Peabody Award winners Llewellyn M. Smith and Sam Pollard’s (MLK/FBI) documentary, South to Black Power (2023), explores the theory New York Times columnist and author Charles Blow proposed in his 2021 book, “The Devil You Know: A Black Power Manifesto.” Mr. Blow suggests a ‘reverse migration’ of the blacks en masse to the American South in order to harness the political power in southern states. After the American Civil War, particularly between 1915 and 1940, the black diaspora of America moved from the South in large numbers, leaving their land and culture, driven by economic concerns and also due to virulent Jim Crow laws.

Charles Blow identifies southern states that already have the highest percentage of black population in America, where the reverse migration into the South could make them the majority, dismantling the status quo and transforming the political landscape. Resetting power structures is a practical solution for the people who don’t have any say in how they are governed. South to Black Power discusses the challenges and issues surrounding this alluring solution.  Mr. Blow himself followed the idea and moved to Georgia after living twenty-five years in New York.
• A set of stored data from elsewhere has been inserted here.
Estimates, from a fitted model

For each compound: ML-estimated band gap [electronvolts]; ML-estimated melting point [kelvin]; ML-estimated room-temperature thermal conductivity [W/(m K)]; ML-estimated formation enthalpy per atom [eV/atom]; ML-estimated characteristic Debye temperature [kelvin]
Hf2ON2 = 2.90 2758 9.7 -2.47 400
CuNiP2O7 = 2.98 1362 3.81 -2.01 480
Bi0.64Sb1.36Se2.73S0.27 = 0.97 870 0.56 -0.26 170
PbTe0.594Ce0.006Se0.35S0.05 = 0.30 1176 1.09 -0.42 170
Fe2BSb3O12 = 2.62 1429 6.0 -1.76 470
LaSmS3 = 2.16 1934 1.37 -2.41 280
CuAs3P2Se2 = 1.10 775 3.49 -0.12 240
Li2CdGeSe4 = 2.20 1047 2.06 -0.86 230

ML-RPBE predicts that a (101)-oriented surface of La₄GeCo₃ [#11] has a N adsorption energy (RPBE) of -1.5 eV.

ML-PBEsol+SOC predicts that AlPdHf [#189] has a bulk resistivity at room temperature of 83 micro-ohm cm.

ML-r²SCAN with HSE06 band edges gives a ScCo contact to boron arsenide (110) (remark: this method failed a lab check) an electron injection barrier of 1.3 eV.

ML-r²SCAN+rVV10 predicts that a dilute Si solute in P [R-3m] has an E_sol relative to the pure solute element of 0.5 eV.

ML-r²SCAN+rVV10 gives tetragonal molybdenum dioxide (100) grown on tetragonal magnesium fluoride (110) (remark: this method failed a lab check) a work of separation (WoS) of 1.1 J/m^2.

ML-r²SCAN gives FOsAuGa₂ [#129] a bulk elastic modulus of 135 GPa.

ML-r²SCAN predicts that H and Te on each other's sites in ZnN2H4Te [P21] (charge: 0) has an antisite pair formation energy (nearby sites) of 3.3 eV.

ML-r²SCAN gives a dilute La impurity in bcc copper an E_sol relative to the pure solute element of 2.3 eV.

ML-r²SCAN+rVV10 predicts that amorphous As₇₃H₂₇ (density 2.066 g/cm³) (remark: a learned potential made the glass) has a Young modulus of 41 GPa.

ML-r²SCAN predicts that Ir₆V₂SrSe [#6] (remark: without LO-TO splitting) has a highest phonon wavenumber at q = 0 (without LO–TO splitting) of 322 cm^-1.

ML-r²SCAN gives RhAg₂Al₂Ca [#189] a bulk elastic modulus of 87 GPa.

ML-r²SCAN+rVV10 gives WCr₂Se₅ [#38] a plasma energy ħω_p of 0.9 eV.

ML-HSE06+SOC gives the Si₁₋ₓGeₓ (x = 0.90625)/In₀.₂₅Ga₀.₇₅As₀.₆₈₇₅P₀.₃₁₂₅ interface, (001) orientation, at the in-plane lattice constant of Si₀.₂₅Ge₀.₇₅ (remark: this method failed a lab check) a conduction-band offset (In₀.₂₅Ga₀.₇₅As₀.₆₈₇₅P₀.₃₁₂₅ minus Si₀.₀₉₃₇₅Ge₀.₉₀₆₂₅) of -0.1 eV.

ML-r²SCAN predicts that amorphous Si₀.₇Ta₀.₃O₁.₆₁₇N₀.₃₅₅ (remark: a learned potential made the glass) has a predicted gap with tail states of 2.7 eV.

ML-r²SCAN with hybrid band edges gives the 4H-SiC–a-AlO₀.₉₁N₀.₃₉ interface (remark: a learned potential made the glass; this method failed a lab check) a conduction-band offset (Al₁O₀.₉₁N₀.₃₉ minus 4H-SiC) of 0.6 eV.

ML-r²SCAN gives amorphous Si61W18B15Zr6 oxide (remark: a learned potential made the glass) a static relative permittivity ε_r of 5.1.

ML-r²SCAN predicts that amorphous Y51Al45Sc4 oxynitride with 32% N (remark: a learned potential made the glass) has a predicted gap with tail states of 3.0 eV.

ML-r²SCAN+rVV10 with HSE06 band edges predicts that CuPd (110) on top of baddeleyite-structured hafnium oxide (111) has an electron injection barrier of 2.2 eV.

ML-r²SCAN+rVV10 predicts that the palladium (110)/1L-MoSi₂N₄ contact has an unrelaxed work of separation W_sep of 0.7 J/m^2.

ML-r²SCAN gives PaRb₂I₅Cl [#107] an ε_inf of 3.6.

In Smith and Pollard’s South to Black Power, Charles Blow takes a journey into the South, where he witnesses his theory operating at a nascent stage in a few cities and towns. Mr. Blow meets a diverse range of people in his journey: people from grassroots organizations, a charismatic mayor to voting rights activists, and working-class African Americans. Blow also returns to his hometown, Gibsland, Louisiana, listening to his family members’ varied stories and their perspectives on his idea. South to Black Power also occasionally shows Blow’s idea receiving some form of resistance. But, though this notion of reverse migration and directly influencing state policies is yet to reach the stage of concrete practicality, the factors that push Mr. Blow to propose this theory make sense.

South to Black Power opens with Charles Blow explaining how the notion of ‘Black Power’ differs entirely from the encroaching and domineering nature of ‘White Power.’ Black Power is more about being involved in making decisions that address the black community’s concerns and needs. The murder of George Floyd sparked widespread racial justice protests in the United States since the Civil Rights Movement in the 1960s. Yet despite the solidarity, real changes at the policy level are not made because the states are still packed with white legislators, who have evidently shown zero interest in redeveloping and economically reforming the black communities.
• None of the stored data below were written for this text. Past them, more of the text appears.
Compound & Symmetry & System & Method & Result \\
\hline
Mn3Cu3Sn8O28 & C2/m & - & ML-DFT (r2SCAN) & states at Fermi level 0.116 per eV per atom \\
Ba$_{4}$Al$_{9}$BPO$_{2}$ & No. 63 & - & ML-r2SCAN+rVV10 & colour CIELAB (L*) 73.9 \\
Na$_{2}$FeCoSe$_{4}$O$_{16}$ & No. 7 & - & ML-r2SCAN+U & predicted gap slope with log volume 0.27 eV \\
niobium nickel germanide (NbNiGe$_{4}$) & No. 5 & - & ML-DFT (r2SCAN) & size of the spin polarisation at Fermi level 2.0 % \\
Mg$_{2}$(SO$_{4}$)S & No. 33 & - & ML-DFT (r2SCAN) & refractive index 1.68 \\
NaSb$_{2}$F$_{7}$·H$_{2}$O & No. 14 & T = 300 K & ML-DFT (r2SCAN) & lattice thermal conductivity (c) 0.85 W/(m K) \\
cesium rubidium iodide (CsRbI$_{2}$) & No. 26 & - & ML-r2SCAN+rVV10 shifted to the HSE06 gap & onset of direct absorption at 1 per μm 4.89 eV \\
CuBe2BTe4 & I-42m & - & ML-r2SCANh & density 5.71 g/cm³ \\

Estimates, from a fitted model

For each compound: ML-estimated incompressibility [GPa]; ML-estimated Debye characteristic temperature [kelvins]
Mg4Si2O7(OH)2 100 710
AsH 12 200
Er2Sn2S7 68 280
Hf3Ni5F22 62 380
ClCr 28 230
BaSrHf2Se6 57 210
Sm2Hf2Mo 72 190
TeH2Cl6 10 160
SrYGe4N7 150 520
SnTl2Te4 20 120
SmTa9N16 270 460
NiCrRh 200 440
Ti2AlC0.6N0.4 150 720
FeSi2HO6 76 560
Cs2SeBr6 14 130
Te4Sb2Al 31 170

High On Films in collaboration with Avanté

Racial egalitarianism is a lovely idea, but when there is no pathway to empower Black Americans, it’s high time to reclaim what’s rightfully theirs. Mr. Blow’s theory simply indicates such a pathway where blacks can achieve true power and agency through official channels. Charles Blow begins his journey in South to Black Power by citing the successful study of Vermont, where in the late 1960s and early 1970s, hippies migrated en masse and turned it into the epicenter of counter-cultural communal living. This has changed the strictly conservative make-up of the community into a more liberal one. Back at home, in Gibsland, Charles Blow sees encouraging signs as his cousins are engaged in the process of obtaining power at the municipal level to redevelop the town.

Another exciting case study Charles Blow examines is the black-majority city of Atlanta, Georgia, which is Blow’s new home. While these signs are hopeful, South to Black Power also discusses the roadblocks that still keep the blacks away from state power. Despite Atlanta being the blackest of American cities, the state legislation is still governed by white people, who can invalidate the power of mayors and local councils. During a book tour addressing a racially mixed audience crowd, Charles Blow asks not to expect a utopia like ‘Wakanda. In fact, the author understands the importance of identifying the problems and discussing the solutions rather than dreaming about an ideal perfection.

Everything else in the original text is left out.